Take, for example, the purging of pro-life Democrats. Let’s face it, most
people wish there were fewer, or better, no abortions, and if that’s their
position, fine, and as long as they don’t take any action to force their
viewpoint on others, they should be welcome to express those views. Persuasion,
yes; forceful intervention, no.
Another
point Frank makes is the modern Democratic Party seems totally uninterested in
labor except to ask for its endorsement every few years. Frank tells the story
of a group of affluent progressive teens whose opinions were sought on the
importance of various issues. Racism, sexism, LGBTQ rights, and gun control all
had significant support. Labor, when it was mentioned, had no support. Zero. Frank
points out that the yard signs the affluent are placing in their yards to show
their support of inclusiveness, you know the ones that say:
In
this house, we believe
Black
lives matter
Women’s
rights are human rights
No
human is illegal
Science
is real
And
kindness is everything,
don’t say a word about the right to organize or
earn a living wage.
Frank
says there are many examples of labor’s omission in today’s wokeness. He names
“A Century of Protest,” a 2018 video feature produced by the New Yorker
that included protests throughout American history, which began with an ad for
Prada, and included fifty-eight clips of historical footage covering everything
from suffragette marches in 1913 to the ACT-UP protests. There was plenty of
civil rights footage, and Communists and even the KKK were represented, but
nothing on labor. Nada. And heaven knows, there is plenty of footage available
on labor protests, including the 1936 GM strike and the UAW strike of 1945-6.
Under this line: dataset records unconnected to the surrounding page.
ML estimates for real and hypothetical materials:

According to ML-DFT (r2SCAN), Si₄Co₂PdGa (R3̄m, rhombohedral) has a Debye-averaged speed of sound of 3.35 km/s.
At the ML-r2SCAN+U level, RbCoCrF6 (C2/m) shows a Debye-averaged speed of sound of 2.88 km/s.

compound	space group	system	theory	remark	formation energy (EF = Eg/2) [eV]
Ca2ZnSe3	Cc	Zn on Ca's site, in the growth that favours it most	ML-r²SCAN+rVV10 with HSE06 band edges	further charges may be stable	0.34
# Neural-network predictions for real and hypothetical materials (not simulated directly)

With ML-DFT-r2SCAN, we obtain for CsBaVTeSe3 [P21/m] an electronic permittivity by r2SCAN of 5.50. Calculations on Sr2WO4S [Pbcm] with ML-DFT-HSE06 yield an electronic permittivity of 3.91. With ML-r²SCANh, we obtain for CrH2WO7 [C2] an electronic permittivity of 3.90. Calculations on AlInSO [Cmcm] with ML-DFT-r2SCAN yield an electronic permittivity of 7.63.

| formula | space group | theory | average interband ε₂ between 800 and 2500 nm |
|---|---|---|---|
| Ba2Ga15Sn9Au4 | P-4m2 | ML-r²SCAN | 55.1 |
| CaCu4Sb12 | Im-3 | ML-r²SCAN | 55.2 |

Crystal, Method, Remark, Result
amorphous 50SiO2-19Ta2O5-25MgO-6TiO2 (mol%), ML-r2SCAN, a learned potential made the glass, estimated electronic gap counting tail states 3.6 eV
a-Al0.5Si0.5O1.251N0.333, ML-r2SCAN, a learned potential made the glass, estimated electronic gap counting tail states 3.6 eV
amorphous Ge32Sb16Ga11Te41, ML-r2SCAN+D3, a learned potential made the glass, estimated electronic gap not counting tail states 1.0 eV
amorphous Si11Sb5Te84, ML-HSE06, a learned potential made the glass, estimated electronic gap not counting tail states 1.3 eV
a-Ga12Te36Se52, ML-r2SCAN+D3, a learned potential made the glass, estimated electronic gap not counting tail states 1.0 eV
a-Sb27Te73, ML-r2SCAN+D3, a learned potential made the glass, estimated electronic gap not counting tail states 0.9 eV
a-Si0.53La0.25Sc0.17Y0.05O1.611N0.103, ML-r2SCAN, a learned potential made the glass, estimated electronic gap counting tail states 3.9 eV
a-AlO0.879N0.414, ML-r2SCAN, a learned potential made the glass, estimated electronic gap counting tail states 3.0 eV
a-(TeO2)0.817(Sc2O3)0.183, ML-r2SCAN, a learned potential made the glass, estimated electronic gap counting tail states 2.6 eV
a-Ge22As8S70, ML-HSE06, a learned potential made the glass, estimated electronic gap not counting tail states 3.1 eV
a-(La2O3)0.538(SiO2)0.462, ML-r2SCAN, a learned potential made the glass, estimated electronic gap counting tail states 4.3 eV
a-Ge7As51Te13Se29, ML-r2SCAN+D3, a learned potential made the glass, estimated electronic gap not counting tail states 1.4 eV
a-Si14As15Se23S48, ML-r2SCAN+D3, a learned potential made the glass, estimated electronic gap not counting tail states 2.2 eV
amorphous As oxynitride with 27% N, ML-HSE06, a learned potential made the glass, estimated electronic gap counting tail states 3.3 eV
a-Ge15As17S68, ML-HSE06, a learned potential made the glass, estimated electronic gap not counting tail states 3.0 eV
amorphous Si53Mg41Ti6 oxide, ML-HSE06, a learned potential made the glass, estimated electronic gap counting tail states 4.6 eV
amorphous Si93Ti7 oxynitride with 27% N, ML-HSE06, a learned potential made the glass, estimated electronic gap counting tail states 3.3 eV
a-Ga3Se75S22, ML-r2SCAN+D3, a learned potential made the glass, estimated electronic gap not counting tail states 1.7 eV
a-Si70As30 (at.%), ML-HSE06, a learned potential made the glass, estimated electronic gap not counting tail states 2.0 eV
a-Ge45Se55, ML-r2SCAN+D3, a learned potential made the glass, estimated electronic gap not counting tail states 1.6 eV
a-Si₀.₅₄Ti₀.₃₅Al₀.₁₁O₁.₂₅N₀.₄₆, ML-r2SCAN, a learned potential made the glass, estimated electronic gap counting tail states 2.1 eV
a-Mg0.55Si0.45O0.74N0.473, ML-r2SCAN, a learned potential made the glass, estimated electronic gap counting tail states 3.1 eV
a-(SiO2)0.835(Sc2O3)0.099(MgO)0.066, ML-HSE06, a learned potential made the glass, estimated electronic gap counting tail states 5.7 eV
amorphous Ge43As13S36Te8, ML-r2SCAN+D3, a learned potential made the glass, estimated electronic gap not counting tail states 1.4 eV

Neural-network predictions (not simulated directly)

According to ML-HSE06, BaScTiN3 (P4/nmm) has a predicted band gap E_g of 1.56 eV.

According to ML-HSE06, V3Ge2O8 (Pc) has a predicted band gap E_g of 1.60 eV.

At the ML-HSE06 level, RbNa3Pa4S12 (Im-3) shows a predicted band gap E_g of 2.41 eV.

According to ML-HSE06, Lu2Yb3LaO9 (Pm-3m) has a predicted band gap E_g of 4.31 eV.

According to ML-HSE06, Cd13Cl24 (P-3) has a predicted band gap E_g of 2.54 eV.

At the ML-HSE06 level, Pd2Co2Mn2HfAs4 (Pm) shows a predicted band gap E_g of 0.00 eV.

According to an ML model of an optimally tuned hybrid with spin-orbit coupling, Pb3Mo2Sn2Ba3O19 (Pnma) has a predicted band gap E_g of 3.07 eV.

At the ML-HSE06 level, In2Tl3KBr6 (C2/m) shows a predicted band gap E_g of 2.51 eV.

According to ML-HSE06, PdFr2Cl6 (Fm-3m) has a predicted band gap E_g of 2.57 eV.

According to ML-HSE06, Er3TbBr6 (P2/m) (remark: 4f levels left out) has a predicted band gap E_g of 0.88 eV.

According to ML-HSE06, As3PN4F8 (C2) has a predicted band gap E_g of 5.44 eV.

At the ML-HSE06 level, K5CuSe2O4 (C2/c) shows a predicted band gap E_g of 2.62 eV.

formula; symmetry; system; functional; remark; result
Ba7SrAsIr2; R-3c; -; ML-r2SCAN+rVV10; -; plasma energy ħω_p 1.64 eV
Cr2O4Sn; Cmce, orthorhombic; Sn_Cr defect, defect formation energy minimized over growth conditions; ML-r2SCAN with HSE06 band edges; further charges may be stable; ΔH_f (E_F = E_VBM + E_g/2) 1.37 eV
A fitted model's guesses for materials that may not exist (not simulated directly):

Formula  Theory  Interface energy E_int [J m-2]
V3Ir on ZnSe(001)  ML-r2SCAN meta-GGA  1.48
TiCr2 on top of InP(001)  ML-r2SCAN meta-GGA  -0.15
Output of a DFT surrogate for real and hypothetical materials (not calculations)

tetragonal Ru₂W₅Fe₃ [P4/mmm], (221) slab; ML-r2SCAN meta-GGA; surface energy per unit area: 3.1 J m-2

Besides being ignored, labor is being airbrushed out of history.
Now
that Democrats have alienated their former base (let’s hope temporarily), they
seem to be going out of their way to keep them alienated. Rather than
addressing the issues that drove so many to vote for a con man, liberals seem
to be relishing any misfortune that has come to Trump voters, and woe be it to
anyone who suggests that we show empathy with those who supported the buffoon.
Frank writes that New York Times opinion writer Nicholas Kristoff
reports nothing he has written recently generates the outpouring of rage he
receives when he makes periodic assertions that Trump voters are human, too.
“Karen”
has become a generic term for a (usually) upper middle-class white woman who
takes action to embarrass, publicly if possible and ideally on Twitter, those
who are guilty of infractions of various perceived misdeeds. (Think of a 21st
Century Hyacinth Bucket—that’s bu-kay—or the title character of John Waters’ Serial
Mom.) While not using the term, Frank admonishes Karens to cool it. If you
see something, say something to the individual. The world does not need to
know.
Frank
points out Populism was and is relentlessly optimistic. The current
anti-populist liberals are all about despair. He discusses some of the
literature, including an editorial by Clemson professor Todd May, who questions
whether human extinction might not be a bad idea. Now, isn’t that a day
brightener? Who is going to be drawn to a party full of nihilists? Keep this
up, and it’s the Democratic Party that’s going to be extinct!
In
my review of Max Skidmore’s Common Sense Manifesto I wrote about a
recent opinion piece in the Wall Street Journal by Portland, Oregon
restaurateur Kurt Huffman complaining about the $600 unemployment insurance
enhancement and bemoaning the fact that his slaves, er, I mean employees
weren’t champing at the bit to return to work for $15 an hour and tips totaling
as much as an additional $1 an hour (his words, not mine). How dare his
employees inconvenience him? Oh, the humanity! As a quick Google search
revealed, Mr. Huffman is Portland’s leading restaurateur whose favorite
restaurant in is London.
Just
to show that some things never change, Frank writes about a vice president at
DuPont, who in 1934 wrote a letter to the chairman of General Motors to
complain about the New Deal. Here is how, as Frank says, it ruined his life:
“Five
Negroes on my place in South Carolina refused work this Spring, after I had
taken care of them and given them house [sic] rent free and work for three
years during bad times, saying they had easy jobs with the government… .
“A
cook on my houseboat at Fort Myers quit because the government was paying him a
dollar an hour as a painter when he never knew a thing about painting before.”
In
1934 the Democratic Party’s emphasis was on helping labor. I wonder where the
party stands with regards to Mr. Huffman’s employees. That I even have to ask
says a lot about how far the party has traveled from FDR and the New Deal. I’ve
often imagined that Lincoln would be appalled at what has become of his party.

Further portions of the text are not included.